In May 1978, I and several other Cornell students traveled to Manhattan for interviews with prospective employers.  After the interviews we needed to get back to Port Authority to catch a bus back upstate.

I decided to show off my worldliness by confidently hailing a cab.  We piled in and I directed the driver to take us to Port Authority.

"Port Authority?" he asked.

"Please," I replied.

He stared at me for a moment, drove the cab for about 20 yards and pulled over.

"Here you go!" he announced.

I was thoroughly embarrassed.

"What's the charge?" I asked meekly.

"Nothing" he said.  It was worth the entertainment." 

George Lutz

____________________

Yes, sometimes people don't know where they are, and a bunch of years ago, a drunk couple certainly didn't.  I am belled into a DT motel, and the couple are going to a concert.  They jump in and I drive maybe 30 feet to the concert hall across the street.  Yes, they didn't know and I got a big tip.  Nothing like being disoriented.  They were stumble down drunk, harmless, only dangerous to themselves. 

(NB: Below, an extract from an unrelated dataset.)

{"compound": "Cs2AgTaTeS3", "space_group": "Cc", "method": "ML-r2SCAN and r2SCAN+rVV10", "electronic permittivity": 4.06}
{"compound": "Rh3In7", "space_group": "Im-3m", "method": "ML-r2SCAN", "plasma frequency [eV]": 3.93}
{"compound": "glassy 25.8Ta2O5–31.4TiO2–22.6GeO2–20.1SiO2 (mol%)", "method": "ML-r2SCAN with HSE06's shift", "remark": "a learned potential made the glass; this method failed a lab check", "estimated Tauc gap [eV]": 4.52}
{"compound": "GaAs/ZnS0.8125Te0.1875, pseudomorphic on ZnSe(001)", "method": "ML-HSE06 + spin-orbit coupling", "remark": "this method failed a lab check", "electron barrier from the first layer into the second [eV]": 0.19}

Real Taxi! Brothers and Sisters! Real Taxi expressed by Chicago cabbie Jack Clark

I'll call this the main course.  Down here in New Mexico I've  just put up my Ikea bookcases, and unloading my many, too many boxes of books.  In one box was a paperback my friend Marty gave me 20 years ago, "Relita's Angel," a hard-boiled crime/taxi novel by someone who knows the trade inside and out, having driven cab for over 30 years.  It was refreshing and highly entertaining reading about the real-life crap all us cabbies know too well. The copy I read was self-published, one of 500.  Eventually it was reissued by a mainline publisher under the new title of "Nobody's Angel."  Search it out.  It is bloody great.  Having read hundreds of novels if not a thousand, Clark's book is damn good, the characters walk right out of the pages, grabbing you.  For anyone whose driven a cab, you're gonna like this book. 

God! the People we have Transported in the Back Seat!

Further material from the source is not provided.